Page text.
▽

Again I put it on a server I own and again set it up to run on a regular basis. It worked great for a month or two, and then Instagram slightly changed the HTML code of the profile page. I tweaked my script, and it worked for a few more months. And then Instagram made another change and I haven't had the time to track down exactly what broke.

I wasn't the only one. The service QueryFeed used to offer a free service converting Instagram profiles into RSS feeds too, and then they realized how much time it was going to take to maintain that every time Instagram changes things, and now it's understandably a paid feature.

Let's return to the problem of bringing Facebook events into a website or some other system. There is no public API any more, there is no RSS feed, and Facebook event pages are very difficult to scrape in traditional ways because of how they are rendered. I spent some time examining that setup using the Inspector in my browser.

Inspectors in modern browsers like Chrome, Safari and Firefox allow you to do lots of things, and one of those things is to look at the asynchronous requests between what's usually a Javascript-powered front-end application and the data it's accessing from the server. You'll usually see it labeled as XHR, which stands for XML HTTP Request.

And if you look at these requests and poke around a bit, you can usually figure out what internal API endpoint is being called to populate the page. In the case of a single Facebook page's events, I found that the Facebook Javascript was talking to their GraphQL endpoint and in particular requesting this function called "Page Events Tab Upcoming Events Card Renderer Query." There was a long list of other query parameters the browser was sending, about 16, and so through the process of elimination I narrowed it down to the 12 parameters that were actually required.

I did this, by the way, using Postman, which is an application available for Windows, Linux and Mac that makes it easy to work with API endpoints and all the pieces that go with that - query parameters, authentication, displaying results. It's stuff that can be a real headache to do on the command line or to whip up a test script for every time, and it's saved me hours of time when I dive into something like this.

So I got to the point where I could reliably retrieve upcoming events for a given Facebook Page ID, and I went ahead and created a proof of concept script that would take an array of Facebook page IDs and put all of the upcoming events for them in a data structure I could work with.

I also experimented with turning this into a WordPress plugin and having that same routine run on a schedule within WordPress, inserting the events it finds as WordPress posts in a custom post type.

WordPress makes this kind of thing really easy, and then I can seamlessly integrate those events into the rest of my content and website.

Now, does Facebook care if we access event data in this way? Yes, yes they do. Their terms of service about Automated Data Collection explicitly states that if you try to extract data from the Facebook platform in an automated way, they can ban you forever. But more likely than anything is that they will change the way their platform works to make this kind of data retrieval even more difficult.

I think there's hope for some shifting expectations about what's considered fair here. A U.S. appeals court ruled just last month that web scraping does not constitute illegal activity, and went so far as to acknowledge that if a scraper is retrieving publicly available data owned not by the platform but by its users, the scraping can't be blocked.

In the case of Facebook event data, it's worth noting again that we're talking about publicly available information shared by organizations that want it to get more exposure online about events that they want the public to attend. Restricting access to it seems like such a shame to me.

△

Task.
According to the text on retrieving Facebook event data, which application was used to narrow down the query parameters to the ones actually required?

Study material.

▽

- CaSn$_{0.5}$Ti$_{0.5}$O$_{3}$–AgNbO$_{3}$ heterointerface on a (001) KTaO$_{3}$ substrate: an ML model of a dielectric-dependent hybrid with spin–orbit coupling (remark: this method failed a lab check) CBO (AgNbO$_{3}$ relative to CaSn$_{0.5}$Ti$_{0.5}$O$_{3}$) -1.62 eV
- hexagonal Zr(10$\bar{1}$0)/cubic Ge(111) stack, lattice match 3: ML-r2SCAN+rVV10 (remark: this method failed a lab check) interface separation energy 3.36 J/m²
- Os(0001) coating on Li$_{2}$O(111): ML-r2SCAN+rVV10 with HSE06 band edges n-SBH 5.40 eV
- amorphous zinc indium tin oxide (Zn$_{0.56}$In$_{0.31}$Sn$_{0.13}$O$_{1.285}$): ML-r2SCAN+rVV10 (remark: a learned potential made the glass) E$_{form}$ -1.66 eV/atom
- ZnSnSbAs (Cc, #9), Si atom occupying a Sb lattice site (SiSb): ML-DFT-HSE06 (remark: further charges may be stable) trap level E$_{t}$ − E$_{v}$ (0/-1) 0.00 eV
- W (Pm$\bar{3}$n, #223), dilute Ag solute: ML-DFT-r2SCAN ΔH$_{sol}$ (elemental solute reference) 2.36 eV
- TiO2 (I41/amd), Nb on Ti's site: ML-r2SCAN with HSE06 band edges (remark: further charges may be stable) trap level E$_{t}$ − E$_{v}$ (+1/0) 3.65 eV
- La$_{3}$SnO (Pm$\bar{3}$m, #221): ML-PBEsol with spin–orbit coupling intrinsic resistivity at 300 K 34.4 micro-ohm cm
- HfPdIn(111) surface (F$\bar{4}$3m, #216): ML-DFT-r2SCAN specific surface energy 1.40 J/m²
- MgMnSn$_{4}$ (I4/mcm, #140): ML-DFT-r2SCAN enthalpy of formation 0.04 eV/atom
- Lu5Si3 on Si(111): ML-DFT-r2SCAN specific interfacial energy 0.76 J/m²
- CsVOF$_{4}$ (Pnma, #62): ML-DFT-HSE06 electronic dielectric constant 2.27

△

Answer below.
Postman